- GDP (PPP):
- $481.8 billion
- 4.0% growth
- 2.2% 5-year compound annual growth
- $25,978 per capita
- Inflation (CPI):
- FDI Inflow:
Chile’s economic freedom score is 76.8, making its economy the 15th freest in the 2020 Index. Its overall score has increased by 1.4 points, led by a significant increase in the score for government integrity. Chile is ranked 2nd among 32 countries in the Americas region, and its overall score is well above the regional and world averages.
Economic freedom in Chile declined from 2013, when its economy was on the verge of joining the ranks of the free, to 2018 but has been on a positive trajectory since then. The recent acceleration of GDP growth most likely reflects that positive trend.
The government’s efforts to seek legislative approval of any further business-friendly tax, pension, and regulatory reforms will be complicated by the social unrest that was triggered in October by a hike in subway fares and then disintegrated into riots that took a dozen lives.
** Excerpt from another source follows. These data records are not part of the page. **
Estimates, from a fitted model

Columns: ML-estimated fundamental gap [eV]; ML-estimated atomic volume Ω [Å³/atom]; ML-estimated enthalpy of formation [eV/atom]
Ca2Cu(HSO3)2(SO3)2 = 3.22 12.7 -1.77
BeGa2Se4 = 2.96 22 -0.81
SmAgGeSe4 = 1.72 25 -0.96
Sr2LaSbS6 = 1.88 25 -1.70
Sr3Er2(PS4)4 = 3.14 23 -1.33
SrBi0.25In0.75ClO2 = 3.44 17.7 -2.38
GaAs0.09N0.91 = 2.51 12.2 -0.63
SrFe0.1Al11.9O19 = 6.31 9.3 -3.46
Cu3BSe3 = 1.66 17.9 -0.21
YbS0.2Se0.8 = 1.32 25 -2.24
Sn3Bi4S9 = 0.84 25 -0.43
NaSb(SO4)2 = 4.60 13.6 -1.64
AgIn2Se3F = 1.51 24 -0.90
PbBiO(PO4) = 3.63 14.8 -1.88
Li2HfS3 = 2.78 17.7 -1.73
Mg3AsI3 = 2.69 30 -1.11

compound & symmetry & functional & θ$_{Debye}$ [K] \\
\hline
In2Co3Cu & R-3m & ML-r2SCAN meta-GGA & 325 \\
ZnNiP2O7 & C2 & ML-r2SCAN+U & 577 \\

The forced cancellation of the previously scheduled APEC summit in Santiago reflected a serious deterioration of the rule of law in Chile that could have a negative impact on its economic freedom in the future.
Chile is the world’s leading copper producer, and its exports of minerals, wood, fruit, seafood, and wine drive GDP growth. Center-right President Sebastian Piñera, in office since 2017, has been undermined by stiff resistance from left-leaning parties in Congress. A dramatic escalation of violent antigovernment protests in late 2019 caused the highest level of political instability since the restoration of democracy in the 1990s. Although Chile’s solid economic fundamentals had undergirded continued GDP expansion in early 2019, uncertainty caused the economy to contract late in the year. Chile retains the Pacific Alliance’s best investment profile, benefits from many free-trade agreements, and led the 2019 creation of the Forum for the Progress of South America (PROSUR), a free-market-oriented regional economic and social cooperation bloc.
Secured interests in real property are recognized and generally enforced in Chile. Expropriation is rare. There is a recognized and generally reliable system for recording mortgages and other forms of liens. The judiciary is independent, and the courts generally enforce property and contractual rights competently and are generally free from political interference. Chile is the second least corrupt country in South America after Uruguay.
The top individual income tax rate is 35 percent, and the top corporate tax rate has increased to 27 percent. The overall tax burden equals 20.2 percent of total domestic income. Government spending has amounted to 25.3 percent of the country’s output (GDP) over the past three years, and budget deficits have averaged 2.3 percent of GDP. Public debt is equivalent to 25.6 percent of GDP.
Chile recently modernized some aspects of starting a business and enforcing contracts. The process for gaining approval for large projects, however, has become increasingly unpredictable and time-consuming. Labor laws are generally well defined and evenly enforced. Chile is one of the few countries in the world that is not subsidizing the development of its extensive sources of renewable (wind and solar) energy.
The total value of exports and imports of goods and services equals 57.5 percent of GDP. The average applied tariff rate is 0.5 percent, and 105 nontariff measures are in force. Market openness to investment and an efficient business environment have provided a solid basis for economic dynamism. The financial system facilitates high levels of bank usage and relatively efficient access to financing.